By Fergal Smith
TORONTO (Reuters) - Canada's main stock index rose on Tuesday as a seven-year high for oil prices bolstered energy shares and bank stocks benefited from a steeper yield curve, with the index recovering from a two-and-half-month low the day before.
The Toronto Stock Exchange's S&P/TSX composite index ended up 131.18 points, or 0.7%, at 20,183.43. On Monday, it posted its lowest closing level since July 20.
"Energy stocks are helping to drive the index today," said Lorne Steinberg, president, Lorne Steinberg Wealth Management Inc.
The energy group climbed 2.8% as oil rose to its highest level since 2014, supported by the OPEC+ decision on Monday to stick to planned output rises. U.S. crude prices settled 1.7% higher at $78.93 a barrel.
Consumer discretionary stocks added 1%, while financials, which account for about 30% of the Toronto market's capitalization, were up 0.9%.

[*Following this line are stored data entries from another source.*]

First-principles data

When CsSr4YAs4 (space group Cm, no. 8) (no spin) is calculated with r²SCAN, the volume is 35.7 Å³/atom. We ran r2SCAN+rVV10 on MoAu3P2 (space group P-6m2, no. 187) and found that its volume is 17.1 Å³/atom. We ran r2SCAN+rVV10 on Sb3Te5 (space group C2/m) and found that its volume is 33.0 Å³/atom. We ran r²SCAN on SrLaTiMoO6 (space group Pmmm, no. 47) and found that its volume is 12.5 Å³/atom. When Cu2HgRuSe4 (space group Pca21) is calculated with r2SCAN+rVV10, the volume is 19.1 Å³/atom. We ran r2SCAN+U on CrRh3O6 (space group P2/c, no. 13) and found that its volume is 10.2 Å³/atom. We ran r2SCAN+rVV10 on FeTe (space group P63/mmc, no. 194) and found that its volume is 20.5 Å³/atom. Measurements on it find a volume of 17.67 Å³/atom (diffraction). When SrNbWTe5 (space group P-1, no. 2) is calculated with r²SCAN, the volume is 29.5 Å³/atom. When BiCu4O4 (space group P1) is calculated with r2SCAN+rVV10, the volume is 13.4 Å³/atom. When Fe2SeS2 (space group P-1, no. 2) is calculated with r2SCAN+rVV10, the volume is 16.9 Å³/atom. When La3YO6 (space group C2/m) is calculated with r²SCAN, the volume is 16.1 Å³/atom. We ran HSEsol on NaBaAs (space group P63/mmc, no. 194) and found that its volume is 29.3 Å³/atom. We ran r²SCAN on Rb2SrBeH6 (space group P21) and found that its volume is 16.6 Å³/atom. We ran r²SCAN on NaMnMoO4F (space group C2/c, no. 15) and found that its volume is 14.0 Å³/atom. When Li3Mn8Al5 (space group Pm-3m, no. 221) is calculated with r²SCAN, the volume is 14.3 Å³/atom. When Ti2TaC (space group C2/m) is calculated with r²SCAN, the volume is 14.3 Å³/atom. When W4Fe2Ge (space group Cmmm, no. 65) is calculated with r²SCAN, the volume is 14.1 Å³/atom. We ran r²SCAN on BaCaS2 (space group I41/amd, no. 141) and found that its volume is 28.4 Å³/atom. We ran r²SCAN on Mo2Ga2C (space group P63/mmc, no. 194) and found that its volume is 14.4 Å³/atom. When VN2O7 (space group P21/c, no. 14) is calculated with r2SCAN+U+rVV10, the volume is 13.2 Å³/atom. When Cu3MgRh2O6 (space group C2/m, no. 12) is calculated with r²SCAN, the volume is 11.4 Å³/atom. We ran r²SCAN on LiMn2F9 (space group P321) and found that its volume is 11.6 Å³/atom. When TiCr2Ir3 (space group P63/mmc, no. 194) is calculated with r²SCAN, the volume is 14.1 Å³/atom. We ran r²SCAN on CaZrO (space group P-3m1, no. 164) and found that its volume is 18.1 Å³/atom.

Compound & Space group & Case & Functional & Remark & Result \\
\hline
HfMo3Se2Te6 & P3m1 & - & r²SCAN+rVV10 & - & mass density 7.526 g/cm3; average nearest-neighbor distance ⟨d$_{NN}$⟩ 2.699 Å; lattice parameter along the a axis 3.570 Å; cell length c 27.79 Å; average Hf-site bond length (6 nearest neighbors) 2.745 Å \\
PbCdSnTe$_3$ & P3m1 & (0001) biaxial strain, ε = +2.4% & r²SCAN & - & lattice strain perpendicular to the (0001) planes -2.580 % \\
SrNi$_2$Ga$_2$ & P4/nmm & - & OFR2 & - & density of electronic states g(E) within roughly 0.2 eV on either side of the Fermi level 0.702 states/eV per atom \\
Nb$_3$V$_2$Te$_4$ & Cm & - & r²SCAN & - & formation energy -0.4 eV atom⁻¹ \\
Cr$_4$Al$_3$ & I4/mmm & (001) biaxial strain, ε = -0.8% & TASK & doubtful & calculated E$_g$ 0.0 eV \\
Gd$_3$Pd$_3$AlGa$_2$ & Amm2 & - & PET-OMat-S (machine-learned potential) & - & formation energy -0.9 eV atom⁻¹ \\
Cr2Mn3Al & P4/mmm & -0.75% biaxial strain in the (100) plane & MACE-MPA-0 (machine-learned potential) & - & ΔE vs. the undeformed cell 1.348 meV/atom; average in-plane stress (tensile positive) -2.464 GPa \\
BaIrRhO6 & P-31m & - & SOGGA & - & density of electronic states g(E) within roughly 0.4 eV on either side of the Fermi level 0.637 states/eV per atom; spin polarization around the Fermi energy -0.33 %; max. atomic spin moment m$_s$ 0.049 Bohr magnetons \\
VPdS$_2$ & P-6m2 & - & HSE06 & - & formation energy -0.9 eV atom⁻¹ \\
KZnSbBr$_2$Cl$_4$ & C2 & - & PBEsol & - & transverse acoustic velocity v$_T$ in polycrystalline form 1.290 km s⁻¹; Debye temperature Θ$_D$ from the average sound velocity 138.5 K \\
Ti4MoPt3 & P4/mmm & - & r²SCAN & - & mean atomic volume 16 Å3/atom \\
Ba$_2$Au$_3$Ge & Imm2 & - & LDA & doubtful: it includes the strain energy of another functional's geometry & formation energy -0.7 eV atom⁻¹ \\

First-principles data

orthorhombic Cr5O12 [Pbcn, orthorhombic] by r2SCAN+U => formation energy -1.84 eV/atom; vs experimental value: formation enthalpy = -2935.1 kJ/mol, or -1.7894 eV/atom (298 K)
rhombohedral Bi2IrVTe6 [R3, rhombohedral] by r2SCAN+rVV10 => formation energy -0.22 eV/atom
NiBBi [P-1] by r2SCAN+rVV10 => formation energy -0.08 eV/atom
cubic Mn2CoZn [Fm-3m, cubic] by r2SCAN => formation energy -0.14 eV/atom
monoclinic BeMnAlBO6 [P21/c, monoclinic] by HSE06 => formation energy -2.42 eV/atom
rhombohedral Be4SiC3 [R-3m, rhombohedral] by r2SCAN => formation energy -0.04 eV/atom
hexagonal U2Ir3Si [P63/mmc, hexagonal] by r2SCAN => formation energy -0.88 eV/atom
monoclinic NiRh2Sb3 [P21/m, monoclinic], no spin by r2SCAN+rVV10 => formation energy -0.43 eV/atom
orthorhombic CuNi4Se5 [Pmma, orthorhombic] by r2SCAN+rVV10 => formation energy -0.32 eV/atom
monoclinic Zr2Ti2VMn5Ni2 [Cm, monoclinic] by r2SCAN => formation energy -0.22 eV/atom
Sr8CaAu6O12 [P-421c] by r2SCAN => formation energy -2.06 eV/atom
NiCoMoS4 [I-42d] by r2SCAN+rVV10 => formation energy -0.68 eV/atom
InHfSbS5 [P21/m] by r2SCAN+rVV10 => formation energy -1.00 eV/atom
orthorhombic ReBr2Cl2 [Fdd2, orthorhombic] by r2SCAN+rVV10 => formation energy -0.57 eV/atom
triclinic ZrTaN3 [P1, triclinic] by r2SCAN => formation energy -1.55 eV/atom
monoclinic MgMn2Rh2P4 [P21/c, monoclinic] by r2SCAN+rVV10 => formation energy -0.65 eV/atom
monoclinic CaAl5P3 [Pm, monoclinic] by r2SCAN => formation energy -0.42 eV/atom
tetragonal Mn4Fe5 [P4/nmm, tetragonal] by r2SCAN => formation energy 0.02 eV/atom
orthorhombic Al9P [Cmc21, orthorhombic], no spin by r2SCAN => formation energy -0.05 eV/atom
Cu15Fe3Sc16AlSnO38N [P3] by r2SCAN+U => formation energy -2.55 eV/atom
B2 LuPd by r2SCAN => formation energy -0.94 eV/atom
Mo2S5 [P1] by r2SCAN+rVV10 => formation energy -0.84 eV/atom
hexagonal CuC [P6/mmm, hexagonal] by r2SCAN+rVV10 => formation energy 0.32 eV/atom
AlTiNS2 [C2/m] by r2SCAN+rVV10 => formation energy -1.49 eV/atom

{"compound": "triclinic CdHgZn2Se3Te", "space_group": "P1", "method": "LDA", "E_f [eV atom⁻¹]": -0.47}
{"compound": "ZrWPtS6", "space_group": "P3m1", "method": "rVV10", "remark": "without LO-TO splitting", "highest Γ-point phonon frequency [cm^-1]": 356}
{"compound": "full-Heusler HfRu2Sn", "method": "optPBE-vdW", "minimum optical phonon frequency ω_min at the Γ point (imaginary modes negative) [cm^-1]": 152.6}
{"compound": "cubic Ba3PtN", "space_group": "Pm-3m", "method": "r2SCAN", "V/N [A^3/atom]": 31.0}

Formula; Space group; Case; Theory; Electron work function [eV]
Cd1 O3 Pd1; Cc, No. 9; (010)-oriented surface, 21.3 Å film; DFT (PBE); 6.1
Pd1 Se1 Te1; P3m1, No. 156; (112̄0)-oriented surface, 5.9 Å film; DFT (LDA); 5.2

| Crystal | Symmetry | Method | Remark | Largest local moment [Bohr magnetons] | Magnetization [T] | Modulus of the electron spin polarization P(E_F) [%] | Energy of the lowest non-ferromagnetic order relative to the ferromagnetic state [meV per magnetic atom] | experimental value |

"We remain very bullish on banks," Steinberg said. "They still seem to be a pretty cheap, attractive sector in the market and a huge beneficiary of a steeper yield curve."
A steeper yield curve, or a wider gap between long-term and short-term rates, helps improve the profit margins of banks.
The gap between the Canadian 2- and 10-year yields widened by 4.1 basis points to 100 basis points in favor of the longer-term bond, the widest gap since June.
Worries around higher inflation and a slowdown in economic growth have rattled investor sentiment in recent weeks. Still, the Toronto market has gained nearly 16% since the start of the year.
Gains for the TSX on Tuesday came as data showed Canada's trade surplus with the world widening in August to C$1.9 billion.
Canada's employment report for September is due on Friday, which could offer clues on the Bank of Canada policy outlook.